If one decides to marry back home and bring the spouse to the west, there could be some hurdles in the way. One of them is economy. Often if the spouse that came from back home, has a family there, they want to help them out with the expenses and start sending money to them. This can go both wrong and right. I have seen that when a desi family sees money coming, the demands often increase, and then the issues and quarrels about money starts. The spouse brought up in the west thinks that the desi spouse is sending too much money back home and therefore their own needs and the needs of their children are not met. A lot of quarrels and sometimes, divorce.
I don`t understand how a desi spouse would want to build up their family ties back home, and wreck their own family. Who should they be more committed to? Their children and their spouse or their family back home, that don`t have to work because they are receiving gifts from the desi spouse.
Sometimes it goes so wrong, that the desi spouse start sending money, without telling their spouse about it, so their money starts to decrease, without the other spouse knowing where they are spent. And from there on the quarreling about the money starts, and often it doesn`t end well.

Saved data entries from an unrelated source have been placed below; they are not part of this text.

monoclinic Ag2Cr3Hf4Si3O24 (C2) by hybrid DFT (HSE06) => theoretical direct band gap 2.27 eV
trigonal CaSi2Se2 (P-3m1) by hybrid DFT (HSE06) => theoretical VBM–CBM gap 1.13 eV
cubic RhCu3Be4 (Im-3m), spin-orbit: if heavy by DFT (r2SCAN) => Allen–Dynes logarithmic average frequency 21.4 meV, r2SCAN London penetration depth λL in the clean limit, including any SOC correction 40 nm, ξ_clean (r²SCAN, incl. spin-orbit coupling correction, if any) 182 nm, relative spread of the superconducting gap over the Fermi surface (r2SCAN, with any SOC correction) 40 %, r2SCAN λ⟨ω²⟩ with spin-orbit correction where applied 553 meV²
Bi3Po2Te2 (R-3m) by r2SCAN+rVV10 => theoretical VBM–CBM gap 0.00 eV
tetragonal Zr4NbN5 (I4/m) by DFT (r2SCAN) => E_form -1.78 eV atom⁻¹
LuMg2S3 (P-3m1), (10-13) surface by r2SCAN+rVV10 => E_vac − EF 3.06 eV
Cd2Si2AsP3 (C2) by Boltzmann equation in r2SCAN => ratio of coherence conductivity κc to total lattice thermal conductivity κL at 300 K (BTE with the r2SCAN functional) 0.73 %, ratio of maximum to minimum directional lattice thermal conductivity at 300 K from the Boltzmann transport equation with the r2SCAN functional 1.08, minimum over directions of the lattice thermal conductivity κl at 300 K from r2SCAN Boltzmann transport 9.74 W/(m K), ⟨Γ/ω⟩ (phonon BTE, r2SCAN, 300 K) 0.94 %, κl,avg (300 K, phonon BTE, r2SCAN) 10.10 W/(m K)
BaGe2O5 (Cmce) by hybrid DFT (HSE06) => lattice thermal conductivity along the most conductive direction at 300 K from the Boltzmann transport equation with HSE06 5.73 W/(m K)
GeAs (Pbam), temperature: 300 by Boltzmann equation in r2SCAN => κl,avg (300 K, phonon BTE, r2SCAN) 15.95 W/(m K), lattice thermal conductivity along the least conductive direction at 300 K (r2SCAN) 4.98 W/(m K), ratio of the largest to the smallest principal lattice thermal conductivity at 300 K calculated with r2SCAN 7.1, mode-averaged phonon linewidth normalized by frequency at 300 K with the r2SCAN meta-GGA 0.4 %, ratio of coherence conductivity κc to total lattice thermal conductivity κL at 300 K (BTE with the r2SCAN functional) 0.36 %
cubic distrontium germanide (Fm-3m), temperature: 600 by DFT (r2SCAN) => κL along the highest-κ direction at 600 K (r2SCAN, BTE) 1.77 W/(m K), direction-averaged phonon thermal conductivity of the isotopically pure crystal at 600 K from the Boltzmann transport equation with r2SCAN 1.78 W/(m K), relative weight of four-phonon processes in the scattering of heat-conducting phonons at 600 K (r2SCAN Boltzmann transport) 13.0 %, Λ at κ_cum/κL = 0.5 (r2SCAN phonon BTE, 600 K) 11.2 nm, lattice thermal conductivity κa at 600 K from r2SCAN BTE calculations 1.77 W/(m K), b-axis lattice thermal conductivity at 600 K from the Boltzmann transport equation with r2SCAN 1.77 W/(m K)
monoclinic KBa11Ru4H24O3F (Pm) by hybrid DFT (HSE06) => theoretical VBM–CBM gap 3.44 eV
cubic ordered IrGa0.5Al0.5 (Fm-3m) by DFT (r2SCAN) => shear elastic modulus 93 GPa, Young's modulus 249 GPa
Al5AsP4 (I-4), carriers: electrons by PBEsol, with the gap widened to HSE06's => high-frequency dielectric constant with the band gap corrected to the HSE06 value 7.5, static dielectric constant with the band gap corrected to the HSE06 value 9.6
monoclinic Sc5Hf2N7 (C2/m) by DFT (r2SCAN) => mass per unit volume 7.08 g/cm³, formation energy ΔEcp relative to the most competing phases -2 meV atom⁻¹, E_coh per atom 6.92 eV atom⁻¹, total DOS at the Fermi energy 0.16 per eV per atom
BaAgInTe2 (R3m) by DFT (r2SCAN) => bulk modulus B 32 GPa
triclinic SmHgW2O8 (P-1) by r2SCAN+rVV10 => formation energy ΔEcp relative to the most competing phases 23 meV atom⁻¹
| Compound | Symmetry | Functional | Result |
|---|---|---|---|
| monoclinic Rb2HoPuTe4 | P2/m, No. 10 | r²SCAN+rVV10 shifted to the HSE06 gap | n (λ = 589 nm, E nearly ⊥ ab) 2.41; n(589 nm) at 4° from the a axis 2.73; refractive index nb at 589 nm 2.76 |
| orthorhombic La3CuO2Se3 | Pnma, No. 62 | r²SCAN shifted to the HSE06 gap | refractive index along the a axis at 589 nm 3.09; refractive index nb at 589 nm 3.37; refractive index n in the crystallographic c direction at λ = 589 nm 3.07 |
| Ca3AsP2 | P-62m | r²SCAN+rVV10 shifted to the HSE06 gap | ordinary refractive index at 589 nm 2.81; refractive index n in the crystallographic c direction at λ = 589 nm 4.08 |
| SrMnSn2Br8 | P2/m | r²SCAN+U+rVV10 shifted to the HSE06 gap | n(589 nm) at 39° from the a axis 2.21; refractive index nb at 589 nm 2.23; principal refractive index at 589 nm (axis inclined 40° to c) 2.25 |
| monoclinic Tl2SrPuCl8 | P2/m, No. 10 | r²SCAN+rVV10 shifted to the HSE06 gap | n(589 nm) at 22° from the a axis 1.97; principal refractive index at 589 nm (axis inclined 23° to c) 2.00; refractive index nb at 589 nm 2.04 |
| tetragonal Mn3In4Cl10 | I4/mmm, No. 139 | r²SCAN+U+rVV10 shifted to the HSE06 gap | ordinary refractive index at 589 nm 2.12; refractive index n in the crystallographic c direction at λ = 589 nm 2.14 |
| tetragonal Cs2CuCl2F4 | I4/mmm, No. 139 | r²SCAN shifted to the HSE06 gap | ordinary refractive index at 589 nm 1.61; refractive index n in the crystallographic c direction at λ = 589 nm 2.27 |
| tetragonal MgBeTe2 | P-4m2, No. 115 | r²SCAN+rVV10 shifted to the HSE06 gap | ordinary refractive index at 589 nm 2.59; refractive index n in the crystallographic c direction at λ = 589 nm 2.60 |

Simulation summary

crystal, symmetry, functional, remark, enthalpy of formation [eV per atom], experiment
orthorhombic PdSn4, Ccce, DFT-PBEsol, doubtful: it includes the strain energy of another functional's geometry, -0.27, formation enthalpy = -135 kJ/mol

DFT results

Cs₂Zn₃N₂Te (P6/mmm, #191)
functional: SevenNet-l3i5 (machine-learned potential)
atomic volume: 29.3 Å3/atom

NbTa3P4 (Pm), -2.4% uniaxial strain along [100]
functional: PBEsol
atomic volume: 15.6 Å3/atom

DFT results

Zn$_{3}$(AsO$_{4}$)$_{2}$·8H$_{2}$O (space group No. 12)
functional: r²SCAN+rVV10
electrons per atom (filled shells, Zn 3d): 10
band centre from the valence band top (filled shells, Zn 3d): -3.71 eV
electrons per atom (filled shells, H 1s): 0.4
band centre from the valence band top (filled shells, H 1s): -7.15 eV
electrons per atom (filled shells, As 4s): 0.5
band centre from the valence band top (filled shells, As 4s): -8.52 eV

BaRhAgSb$_{2}$ (space group No. 129)
functional: r²SCAN+rVV10
electrons per atom (filled shells, Sb 5s): 1.7
band centre from the Fermi level (filled shells, Sb 5s): -9.54 eV
electrons per atom (filled shells, Sb 5p): 3.8
band centre from the Fermi level (filled shells, Sb 5p): -2.92 eV

SrAuScS$_{3}$ (space group No. 62)
functional: r2SCAN meta-GGA
electrons per atom (filled shells, Au 5d): 9.6
band centre from the valence band top (filled shells, Au 5d): -4.37 eV
electrons per atom (filled shells, Sc 3d): 1.6
electrons per atom (filled shells, S 3p): 5.0
band centre from the valence band top (filled shells, S 3p): -3.21 eV

La$_{2}$AuGa$_{3}$Al$_{4}$ (space group No. 115)
functional: r2SCAN meta-GGA
electrons per atom (filled shells, La 5d): 2.2
band centre from the Fermi level (filled shells, La 5d): -2.52 eV
electrons per atom (filled shells, La 4f): 0.2
band centre from the Fermi level (filled shells, La 4f): -1.67 eV
electrons per atom (filled shells, Au 5d): 9.5
band centre from the Fermi level (filled shells, Au 5d): -5.60 eV

LaBi$_{2}$TaO$_{7}$ (space group No. 74)
functional: r2SCAN meta-GGA
electrons per atom (filled shells, Bi 6p): 1.2
band centre from the valence band top (filled shells, Bi 6p): -4.27 eV
electrons per atom (filled shells, Ta 5d): 2.3
band centre from the valence band top (filled shells, Ta 5d): -4.61 eV
electrons per atom (filled shells, O 2p): 4.9
band centre from the valence band top (filled shells, O 2p): -3.08 eV

Ca$_{4}$CrCo$_{2}$C$_{5}$ (space group No. 12)
functional: r2SCAN meta-GGA
electrons per atom (filled shells, Cr 3d): 5.0
band centre from the Fermi level (filled shells, Cr 3d): -1.99 eV
electrons per atom (filled shells, Co 3d): 8.0
band centre from the Fermi level (filled shells, Co 3d): -1.39 eV
electrons per atom (filled shells, C 2p): 3.5
band centre from the Fermi level (filled shells, C 2p): -4.44 eV

Ba$_{6}$NiPd$_{2}$Au (space group No. 146)
functional: r2SCAN meta-GGA
electrons per atom (filled shells, Ba 5p): 6.0
band centre from the Fermi level (filled shells, Ba 5p): -14.12 eV
electrons per atom (filled shells, Ni 3d): 9.2
band centre from the Fermi level (filled shells, Ni 3d): -1.21 eV
electrons per atom (filled shells, Pd 4d): 9.7
band centre from the Fermi level (filled shells, Pd 4d): -2.71 eV

Ca$_{2}$Au$_{6}$GeSi (space group No. 59)
functional: r2SCAN meta-GGA
electrons per atom (filled shells, Si 3p): 3.3
band centre from the Fermi level (filled shells, Si 3p): -4.18 eV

Sometimes the desi spouse, is looking for allies to prove his/her innocence and therefore twist the real picture after their opinion and starts saying bad things about their spouse to other people. Often the childcare organisations gets involved and the children gets lost. The desi parent use their own children as shield and messes with their mind against their other parent. The children not having enough understanding of the situation gets confused as to how behave and what to do and not do.
So you see economy in a family should be sorted out before marriage, to avoid such circumstances.
May Allah help us help others. Ameen.